Pearse’s famous oration, recited by actor Jim Roche on Saturday, was a “masterpiece” Mr Green said, “which invoked the passions of the past and laid bare the task ahead.” No Government could break or bend O’Donovan Rossa. “He could not compromise,” he said.

President Higgins laid a wreath on O’Donovan Rossa’s grave. His message as Gaeilge read: “I ndilchuimhne ar Dhiarmuid O’ Donobháin Rosa - loach deorai agus foinse mhisnigh ina shaoil iomlán ar son cúis na hÉireann (in loving memory of Jeremiah O’Donovan-Rossa, exiled hero and a source of encouragement for the cause of Ireland).

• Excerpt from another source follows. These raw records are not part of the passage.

Calculated properties

crystal & symmetry & theory & remark & result & measured \\
\hline
CsNiF4 & Pbam, No. 55 & r2SCAN & the magnetic order is undecided & highest magnetic moment on any atom 0.92 Bohr magnetons; saturation magnetization 0.13 T; magnetic energy difference ΔE = E_other − E_FM (lowest-energy other order) 0.0 meV per magnetic atom & - \\
pyrite-type ruthenium ditelluride & - & r2SCAN & - & theoretical smallest valence-to-conduction band separation at the same k-point 0.51 eV & - \\
La3FeO5 & C2/m, No. 12 & r2SCAN+U & - & density 5.83 g/cm^3; E_compound − E_competing phases 199 meV/atom; electronic density of states at the Fermi level N(E_F) 0.02 per eV per atom & - \\
Ag2GeS3 & Cmc21, No. 36 & DD-RSH-CAM with spin-orbit coupling & - & theoretical band gap E_g 2.05 eV & band gap 1.98 eV (optical absorption edge) \\
RbCu3V4O12 & Im-3 & r2SCAN & - & atomic volume 9.8 Å³ per atom & - \\
rhombohedral Y2Fe17 & R-3m & r2SCAN & - & formation enthalpy 0.00 eV atom⁻¹ & - \\
W2IrB2 & Immm, No. 71 & PBE & - & magnetic moment 0.00 Bohr magnetons per atom & - \\
Fe2CoNi & Pm-3m, No. 221 & r2SCAN & - & magnetic moment 2.16 Bohr magnetons per atom & - \\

First-principles data

formula, space group, system, theory, remark, result
Sc₄RhPd₃ intermetallic, P4/mmm, "(1 1 0) facet, 6.8 Å thick film", LDA, -, work function 3.53 eV
CuGa3As2Se2, P-4m2, -, PBEsol, -, theoretical gap between filled and empty levels 0.000 eV
AgCl (silver chloride), R3m, "selenium at the chlorine position (site 2 of 4), site fraction 1/16", PBEsol, "doubtful: the moment doesn't fit the electron count, so bands are partly filled on this k-mesh", net spin moment of the cell 0.556 μB; largest spin moment on one atom 0.137 μB
Pd₃CuZn intermetallic, Cmcm, -, vdW-DF-cx, doubtful, density of states within about 0.2 eV of the Fermi level 0.446 states/eV per atom
BiFeAl2O6, R3, "neutral O vacancy (3-fold site), 40-atom cell", r²SCAN, not the ground state; doubtful: a label or description may not fit the structure that was computed, net spin moment of the cell 18 μB; largest spin moment on one atom 3.926 μB
FePt2, I4/mmm, "(001) surface, 5.7 Å film", PBEsol+DMFT, -, largest lasting moment of a d shell in the paramagnet 2.783 μB; largest instantaneous moment of a d shell 2.966 μB
HfZrTi2Se8, C2/m, -, HSE06+D3(BJ), -, theoretical band gap 0.41 eV
CsAgAu2Se2, C2/m, "neutral Ag vacancy, 36-atom cell, from the pure elements", r²SCAN, -, defect formation energy 1.02 eV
Simulation summary

| Crystal | Case | Theory | Remark | Reaction energy per molecule for raising the grafting density from 0 to 0.7 nm⁻² [eV] | Reaction energy per molecule for raising the grafting density from 0.7 to 1.3 nm⁻² [eV] | Reaction energy per molecule for raising the grafting density from 1.3 to 2 nm⁻² [eV] | Reaction energy per molecule for raising the grafting density from 2 to 2.7 nm⁻² [eV] | Reaction energy per molecule for raising the grafting density from 2.7 to 3.4 nm⁻² [eV] | Reaction energy per molecule for raising the grafting density from 3.4 to 4 nm⁻² [eV] |
|---|---|---|---|---|---|---|---|---|---|
| Cu (111), bare | inhibitor layer of butylphosphonic acid (bound by BuPO3H2 → PC4H10O3* + ½ H2), 1.48 nm² supercell | RPBE//r²SCAN+rVV10 | r2SCAN+rVV10 missed its lab check on layers' densities and losses | 0.37 | 0.20 | 0.02 | 0.27 | 0.28 | 0.58 |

First-principles data

beta-LaS2(100) surface, 12.1-Å-thick slab; HSE; electron affinity χ: 3.34 eV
Within mBEEF, a (110)-oriented surface of AlMgPdPt (F-43m) (17.4 Å thick) is found to have a calculated E_gap of 0.0 eV. Within HSE06, Pd7SnGe2 (I4/mmm) is found to have a calculated E_gap of 0.0 eV. Within LDA, a (100)-cut slab of GeS5Sc5 (~11 Å thick, indexed on the ordered crystal's axes) is found to have a calculated E_gap of 0.0 eV. The (110) surface of MoCoGa (I4mm) (13.7 Å film) was studied in HSE06, where its calculated E_gap equals 0.0 eV. A (110)-oriented surface of AlCu2Y3 (P4/mmm) (7.3 Å thick) was studied in r2SCAN+D3(BJ)-ATM, where its calculated E_gap equals 0.0 eV. A (100)-oriented surface of AsCa2MgSb (Cmc21) (4.4 Å thick) was studied in HSE12s+SOC, where its calculated E_gap equals 0.9 eV. Within PBEsol, a (010)-oriented surface of Mo6NbV2W3 (Cmmm) (14.0 Å thick) is found to have a calculated E_gap of 0.0 eV. Within HSE06, a (110)-oriented surface of CoPt4 (I4/m) (12.9 Å thick) is found to have a calculated E_gap of 0.0 eV. Within HSE06, a two-dimensional (2D) nanosheet of Mn2S6Ti (C2/m) (layer number N = 1) (remark: doubtful: the k-points may have missed a band edge, or a crossing of bands) is found to have a calculated E_gap of 0.7 eV. Within HSE06, the (101) surface of Ti5CuAl4 (P4/mmm) (8.3 Å film) is found to have a calculated E_gap of 0.0 eV. Within LDA, a (10-10)-oriented surface of Cu3Ni6SbSn2 (P-3m1) (10.8 Å thick) is found to have a calculated E_gap of 0.0 eV. Within HISS, a (100) film of Ca3Mg2Zn2 (about 11 Å thick (on the ordered crystal's own axes)) is found to have a calculated E_gap of 0.0 eV. A (110) film of Pt3Ag7 (about 9 Å thick ({111} on the underlying cubic axes)) was studied in BEEF-vdW, where its calculated E_gap equals 0.0 eV. GeSi2Sn3 (I-4m2) was studied in HSE06, where its calculated E_gap equals 0.8 eV. Within HSE06, a (001)-cut slab of AgBS2 (thickness: approx. 9 Å, indexing: ordered cell, substitution: Se for outermost S) is found to have a calculated E_gap of 2.7 eV. MoSe4Zr (Cm) was studied in HSE06+D3(BJ), where its calculated E_gap equals 0.5 eV.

L10 FePd in P4/mmm was studied in r²SCAN, where its interband imaginary permittivity ε″ at 0.5 eV equals 13, its interband imaginary permittivity ε″ at 0.75 eV equals 12, its interband imaginary permittivity ε″ at 1 eV equals 18, its interband imaginary permittivity ε″ at 1.25 eV equals 26, its interband imaginary permittivity ε″ at 1.5 eV equals 27 and its interband imaginary permittivity ε″ at 2 eV equals 21.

Simulation summary

DFT (PBEsol) run on alpha-WB (I41/amd), (001) surface finished: surface energy = 3.0 J/m2
DFT (r2SCAN) run on Zr5AgIn2 (Cmmm), (010) surface finished: surface energy = 1.7 J/m2
DFT (r2SCAN) run on niobium(IV) oxide (P2_1/c, No. 14), (1 0 1)-oriented surface finished: surface energy = 1.4 J/m2
DFT (r2SCAN) run on bcc vanadium metal, (3 1 0)-oriented surface finished: surface energy = 2.7 J/m2 [experimental value: V (bcc, Im-3m): mean surface energy 2.5 J/m²]
DFT (r2SCAN) run on Ru7Hf4As6 (Im-3m, No. 229), (2 1 1)-oriented surface finished: surface energy = 1.6 J/m2
DFT (r2SCAN) run on InHgK3TeS3 (P2_1/c, No. 14), (1 1 -1)-oriented surface (remark: perhaps lowered by a distortion) finished: surface energy = 0.2 J/m2
DFT (r2SCAN) run on RhPdAl2 (Pmma), (001) surface finished: surface energy = 1.3 J/m2
DFT (r2SCAN) run on Th2Ca2Ge3 (I2_13, No. 199), (3 0 1)-oriented surface finished: surface energy = 1.1 J/m2
DFT (r2SCAN) run on Ni6Co6MnB (R-3, No. 148), (11-20)-oriented surface finished: surface energy = 2.3 J/m2
DFT (r2SCAN) run on Y5Si3C (P6_3/mcm, No. 193), (0001)-oriented surface finished: surface energy = 1.1 J/m2
DFT (r2SCAN) run on In3CdGeN5 (P2_1, No. 4), (1 0 -2)-oriented surface finished: surface energy = 1.4 J/m2
DFT (r2SCAN) run on CuBe3 (R3m), (01-12) surface finished: surface energy = 2.4 J/m2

One hundred years on, the extensive programme for the original funeral was reproduced for assembled guests. It includes a character study by Pádraig Pearse who described O’Donovan Rossa as not having a broad intellect, but possessed of a “great intellectual intensity”. O’Donovan Rossa had been “unbending to the point of impracticability” and saw only one way forward suspecting those who saw two, Pearse wrote.

It also included a letter from O’Donovan Rossa’s widow written nine days before the funeral. Her husband, she recalled, was “in the dock as an Irishman since he was born”. Even in his last long illness, he was the same “unconquerable Irishman breathing the same unalterable desire for the absolute freedom of his country”.

Where Pearse might have exhibited a degree of ambivalence in print about O’Donovan, he exhibited none in his famous oration.

The oration - with its famous refrain “the fools, the fools, they have left us our Fenian dead and while Ireland holds these graves, Ireland unfree shall never be at peace” - was read, as it is read most days in Glasnevin, by re-enactor Jim Roche, but not before such a large live audience.

His amplified words echoed around the grandstands and to the public who lined the paths through the cemetery. When it was finished, there was silence and then a ripple of applause as there had been 100 years ago. It was followed by a 21 gun salute from the Army.

It was a proud day for the O’Donovan Rossa family who gathered around the graveside afterwards. The Fenian had 18 children in total with three different wives. Seven of his children with his last wife lived until adulthood in the United States.

Some 20 descendents gathered around the O’Donovan Rossa grave . Most conspicuously of them all were brothers Williams Rossa Cole and Rossa Williams Cole, great-grandsons of O’Donovan Rossa. The brothers, in their dark glasses and pork pie hats, have been in Ireland for the last 10 days making a documentary about their famous ancestor entitled Rossa – Irish Rebel.

Jeannie Knowles, who came from California, is descended from O’Donovan Rossa’s oldest daughter Sheila.

She described the commemoration in Glasnevin as the “greatest honour of my life. It was a once in a lifetime thing in my personal life. I’m so proud of his heritage. He had such a huge effect. Most of us in our lifetime don’t get to have that effect.” Sinn Féin was holding a separate commemoration on Saturday afternoon.